If we assume that the energy and momentums are of the form
\[
E = \frac{h}{2\pi} w, \qquad p = \frac{h}{2\pi} k,
\]

then we can write the velocities in the form
\[
c_p = \frac{E}{p}, \qquad c_g = \dd{E}{p}.
\]

As a warm-up, consider non-relativistic motion, with $p = m_0 v$ and $E = \frac{1}{2} m_0 v^2$. The key is that the energy is related to the momentum by $E = \frac{1}{2} p^2/m_0$. Thus we can simply check that the velocities are
\[
c_p = \frac{E}{p} = \frac{v}{2}, \qquad c_g = \dd{E}{p} = \frac{p}{m_0} = v,
\]

and the phase velocity is half the group velocity.

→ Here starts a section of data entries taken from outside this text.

First-principles data

Within MS-B86bl, Co3Si (space group P63/mmc) (+2.4% uniaxial strain along [0001]) is found to have a volume per atom of 10.3 Å³/atom.

orthorhombic Rh5Pb3 intermetallic (space group No. 65) was studied in HISS, where its volume per atom equals 16.7 Å³/atom.

Within N12, tetragonal Nb2PtAu intermetallic (space group No. 139) is found to have a volume per atom of 16.5 Å³/atom.

Within DFT-r2SCAN, orthorhombic Ti3N2O3 (space group No. 63) is found to have a volume per atom of 11.4 Å³/atom.

Within r2SCAN+D4, tetragonal BaKSF (space group No. 129) is found to have a volume per atom of 25.3 Å³/atom.

Within MACE-MPA-0 (machine-learned potential), cubic ordered Ta0.5Nb0.5V2 (space group No. 216) is found to have a volume per atom of 15.2 Å³/atom.

Within PET-OMat-S (machine-learned potential), rhombohedral ordered Mg0.2Hg0.6Zn0.2Te (space group No. 160) (at a pressure of 1.5 GPa) is found to have a volume per atom of 33.6 Å³/atom.

rhombohedral CaPd2Sn intermetallic (space group No. 166) (under uniaxial strain of +3% in the [1-100] direction) was studied in DFT-PBEsol, where its volume per atom equals 20.5 Å³/atom.

Within HSE12s, trigonal Y3PdZn2 intermetallic (space group No. 164) is found to have a volume per atom of 22.7 Å³/atom.

trigonal ordered Sr0.5Ca0.5HgSn (space group No. 156) was studied in BEEF-vdW, where its volume per atom equals 29.6 Å³/atom.

cubic CuAl3 intermetallic (space group No. 223) was studied in DFT-r2SCAN, where its volume per atom equals 14.8 Å³/atom.

tetragonal Mg4Bi2O (magnesium bismuth oxide) (space group No. 139) was studied in r2SCAN+rVV10, where its volume per atom equals 20.1 Å³/atom.

cubic Zn3Ge (zinc germanide) (space group No. 221) was studied in DFT-HSE06, where its volume per atom equals 16.3 Å³/atom.

orthorhombic HfSnO4 (hafnium tin oxide) (space group No. 65) was studied in PET-MAD-S 1.6+D3(BJ) (machine-learned potential), where its volume per atom equals 12.3 Å³/atom.

Within DFT-r2SCAN, hexagonal CaYPd4Mg2 intermetallic (space group No. 187) is found to have a volume per atom of 19.8 Å³/atom.

rhombohedral Ca3Al2Te6 (calcium aluminum telluride) (space group No. 146) was studied in DFT-r2SCAN, where its volume per atom equals 38.4 Å³/atom.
Simulation summary

Cu₄Cl₃Br in P3m1 by DFT (PBE) => hole mass (harmonic mean over directions) 0.604 m_e
La3Ge2N3O4 in I-4m2 by r2SCAN meta-GGA => hole mass (harmonic mean over directions) 1.078 m_e
AlGaIn₂O₆ in R3 by DFT (PBEsol) => hole mass (harmonic mean over directions) 1.674 m_e
GaInO₃ in R3̄ by GLLB-SC (remark: doubtful) => hole mass (harmonic mean over directions) 2.093 m_e
SnSi5C6 in Cm, +0.75% uniaxial strain along [001] by GFN1-xTB (tight binding) => hole mass (harmonic mean over directions) 1.280 m_e, energy relative to the unstrained cell 0.823 meV/atom, uniaxial stress, positive in tension 3.013 GPa
rock-salt CsCl in Fm-3m by revPBE (remark: doubtful) => hole mass (harmonic mean over directions) 2.209 m_e
CeOTe in F-43m by AM05 => hole mass (harmonic mean over directions) 1.196 m_e
HfSiO₄ (hafnium(IV) silicate) in P3̄m1 by DFT-LDA => hole mass (harmonic mean over directions) 1.337 m_e
MgZr2O5 in Cmcm, -0.75% biaxial strain in the (001) plane by DFT (PBEsol) (remark: doubtful) => hole mass (harmonic mean over directions) 1.425 m_e
Li₂AsPS₆ in Cm by PBE+SOC => hole mass (harmonic mean over directions) 1.120 m_e
WTiLi₂O₆ in P4/mmm by r²SCAN+rVV10 (remark: doubtful) => hole mass (harmonic mean over directions) 1.374 m_e
H₂GeMoO₆ in R3̄ by DFT (PBE) => hole mass (harmonic mean over directions) 1.017 m_e
ZrTiO4 in Pmma by DFT (PBEsol) => hole mass (harmonic mean over directions) 1.744 m_e
HfGeO4 in P4/nbm by DFT (PBE) (remark: doubtful) => hole mass (harmonic mean over directions) 1.983 m_e
PtSnS₄ in P2/m by rev-vdW-DF2 => hole mass (harmonic mean over directions) 0.549 m_e
Li₅SbO₅ in C2/m, uniaxially strained by -3% along [001] by DFT (PBE) => hole mass (harmonic mean over directions) 1.408 m_e, energy relative to the unstrained cell 5.287 meV/atom, uniaxial stress, positive in tension -5.664 GPa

First-principles data

DFT (r2SCAN) gives Fr2AgSbBr2Cl4 (I4/mmm) a volume of 32.8 Å³/atom. DFT (LDA) gives PdAuZn (Cm) a volume of 14.5 Å³/atom. DFT (PBEsol) gives Na2Ga2OSe3 (C2) (under uniaxial strain of -0.5% in the [010] direction) a volume of 22.1 Å³/atom. DFT (r2SCAN) gives Nb4Mo (P-1) a volume of 17.5 Å³/atom.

DFT results

formula  system  functional  remark  ⁶⁷Zn quadrupole coupling C_Q (eQV_zz/h) [MHz]
amorphous InGaZnO4 of low density (5.53 g/cm³)  Zn atom (bonded to 4 O; 3.50 Å from the defect) at interstitial H (charge -1; as a hydroxyl; nearest metals Ga at 2.4 Å, Zn at 2.5 Å, Ga at 2.7 Å, In at 2.9 Å and Zn at 3.0 Å)  HSE06 on r2SCAN geometries  such values missed their lab check; a learned potential made the glass; metals trap two of the electrons, and in HSE06 such forms are almost never as stable as charge +1; includes a lasting rearrangement of the glass  40.0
| formula | system | method | remark | log10(k_rev/s⁻¹) with zero-point energy correction at 125 °C | log10(k_rev/s⁻¹) with zero-point energy correction at 400 °C |
|---|---|---|---|---|---|
| SiO2 layer on Si(110) | Si dangling bond (backed by three Si, a centre of the Pb family) near the interface, 0.7 Å into the Si from interface 2, total charge 0, reaction: Si• + HF → Si-F + H | HSE06 + transition-state theory with a kT/h prefactor | one path at one site in one model; the released atom ends up bonded, not free; an end point may not be fully relaxed; more than one step, with one saddle converged; not checked against measurements | 1.5 | 6.4 |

Calculated properties

| Compound | Space group | System | Functional | Remark | Lattice thermal conductivity at 300 K (1e17 defects/cm³) [W/(m K)] | Lattice thermal conductivity at 300 K (1e18 defects/cm³) [W/(m K)] | Lattice thermal conductivity at 300 K (1e19 defects/cm³) [W/(m K)] | Lattice thermal conductivity at 300 K (1e20 defects/cm³) [W/(m K)] | Lattice thermal conductivity at 300 K (1e21 defects/cm³) [W/(m K)] |
|---|---|---|---|---|---|---|---|---|---|
| indium gallium zinc oxide | R3m | vanadium-on-Zn substitution, ordered structure, charge state +3, phonon-carrier scattering neglected, directionally averaged | r2SCAN + T-matrix and Boltzmann transport | this method missed its lab check on dopants that give free carriers; the defect's scattering is probably a little low; the real, disordered material conducts heat much less well | 24.7 | 24.5 | 23.0 | 17.0 | 9.17 |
r2SCAN meta-GGA gives NaCl-type YSe (-1.6% [001] uniaxial strain) a calculated band gap of 0.0 eV. In the lab, unstrained YSe (Fm-3m) shows a band gap of 0 eV (a metal, no gap). rev-vdW-DF2 predicts that Cu2 Te3 V1 [P2_1/m] has a calculated band gap of 0.0 eV. GGA-PBEsol gives C12H12Cl4N2Pt [P-1] a calculated band gap of 0.8 eV. DFT-LDA predicts that C1 Fe2 Sc2 Sn2 [C2/m] (spin-unpolarized) has a calculated band gap of 0.0 eV. PBEsol+DMFT predicts that F3 V1 [C2/m] has a calculated band gap of 2.3 eV. HSE06 hybrid DFT gives F6 Li2 Mo1 [P312] ((0001) in-plane biaxial strain of -0.5%) a calculated band gap of 0.0 eV. HSE12 predicts that ScYSe3 [P21/m] has a calculated band gap of 2.0 eV. r²SCAN0 predicts that C7H5P [Pc] (-0.5% [010] uniaxial strain) (remark: doubtful: the cell may not be fully relaxed) has a calculated band gap of 4.7 eV. GGA-PBEsol gives N1 Sn1 Y2 [P6_3/mmc] a calculated band gap of 0.0 eV. r2SCAN meta-GGA predicts that Ga1 In1 P2 [P3m1] ((0001) in-plane biaxial strain of -4.5%) has a calculated band gap of 1.0 eV. When unstrained Ga0.5In0.5P (alloy, F-43m) is measured, the band gap is 1.9 eV (298 K, direct, random alloy (disordered Ga/In)). HSE06 hybrid DFT predicts that Sc2CoGaGe [C2/m] (-4.5% uniaxial strain along [100], other dimensions held) has a calculated band gap of 0.0 eV. HSEsol gives O1 Sb2 Sr4 [I4mm] a calculated band gap of 1.5 eV. rVV10 gives As1 F1 O1 [Cc] a calculated band gap of 3.8 eV. DD-RSH-CAM gives As4 Rb4 Ti1 Zr1 [I222] a calculated band gap of 1.3 eV. WC predicts that Ni1 Ti7 [I4/mmm] has a calculated band gap of 0.0 eV. evGW@r²SCAN predicts that Ge2 O6 Sn3 Zn1 [P4mm] (P = 1 GPa) has a calculated band gap of 1.2 eV. GGA-PBEsol gives Y2Au6Al [C2/m] (remark: doubtful: it relaxed to a cell whose proportions differ from the given one's by over 8%) a calculated band gap of 0.0 eV. DFT-LDA predicts that Cd4Sn2S3Se3 [Cm] (on the lattice of Pb4Sn2S3Se3) (remark: doubtful: the cells may differ in a second way, such as a distortion that only some of them made, so their differences needn't come from the stated change) has a calculated band gap of 0.4 eV. MS1 gives VIr2 [Cmcm] a calculated band gap of 0.0 eV. HLE17 gives Co2 Ga1 Hf2 In1 Ir2 [P-4m2] (P-4m2 ordering, 100% unlike pairs) a calculated band gap of 0.0 eV. HSE06 hybrid DFT predicts that HfZr3Mo2Si4 [Amm2] (+1% biaxial strain in the (001) plane) has a calculated band gap of 0.0 eV. HSE06+D3(BJ) predicts that Nb1 S2 [R-3m] (-2% [11-20] uniaxial strain) has a calculated band gap of 0.0 eV. Measurements on unstrained Nb1 S2 (phase not stated) find a band gap of 0 eV (a metal, no gap). GGA-PBEsol gives NbCo4Mo5 [P4/mmm] a calculated band gap of 0.0 eV. HSE06+D3(BJ) predicts that C18H16S2 [P2_1/c] (P = 1.5 GPa) has a calculated band gap of 3.3 eV. r²SCANh gives F6 Li1 Rb2 Rh1 [Fm-3m] a calculated band gap of 3.7 eV. r2SCAN meta-GGA predicts that monoclinic AlNbO4 (-0.8% [010] uniaxial strain) has a calculated band gap of 4.0 eV. HSE06 hybrid DFT gives Cu1 Hf3 Pt1 Zr3 [R3] a calculated band gap of 0.0 eV. HSE06 hybrid DFT predicts that Cl6 Cu1 In1 Ti1 [P312] ((0001) in-plane biaxial strain of -1.5%) has a calculated band gap of 1.4 eV. GGA-PBEsol gives Al1 Cr4 Cu1 Se8 [F-43m] (+1% [110] uniaxial strain) a calculated band gap of 0.0 eV. HSE06 hybrid DFT predicts that TiIrCoPt [F-43m] (remark: doubtful) has a calculated band gap of 0.0 eV. r²SCAN+SOC gives V5AuC2 [Immm] a calculated band gap of 0.0 eV. HSE06 hybrid DFT predicts that Ag1 Fe4 Mn1 Se8 [F-43m] (remark: not the ground state) has a calculated band gap of 0.0 eV.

{"compound": "Ba2Hg3O14Pd7", "space_group": "C2/m", "system": "platinum substitutional on palladium (Pt_Pd) (site 4 of 4), site fraction 1/7", "method": "DFT (PBE)", "substitution energy [eV]": -0.20}
{"compound": "YLuZn17", "space_group": "R3m", "method": "LAK", "remark": "doubtful: it includes the strain energy of another functional's geometry", "energy of mixing from Y2Zn17 and Lu2Zn17 in the R-3m structure [meV/atom]": 0.285}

Consider now relativistic motion, with $p = m(v) v$ and $E = m(v) c^2$ where $m(v)$ is the relative mass of the particle as a function of its velocity. The phase velocity is now
\[
c_p = \frac{E}{p} = \frac{c^2}{v}.
\]

The group velocity is harder to compute, however, since the mass is no longer constant, and us a function of the velocity, which is linked to the momentum. Considering the energy as a function of the velocity, then by the chain rule,
\[
c_g = \dd{E}{p} = \dd{v}{p}\dd{E}{v} = \frac{1}{\frac{m}{(1-v^2)^{3/2}}} \frac{mv}{(1-v^2)^{3/2}} = v.
\]

Thus again in this case, the group velocity is the particle velocity.

*Open question:* This seems to be a very deep fact. Why is it important that when taking into account relativistic effects, that $c_p = c^2/v$ instead of $c_p = v/2$?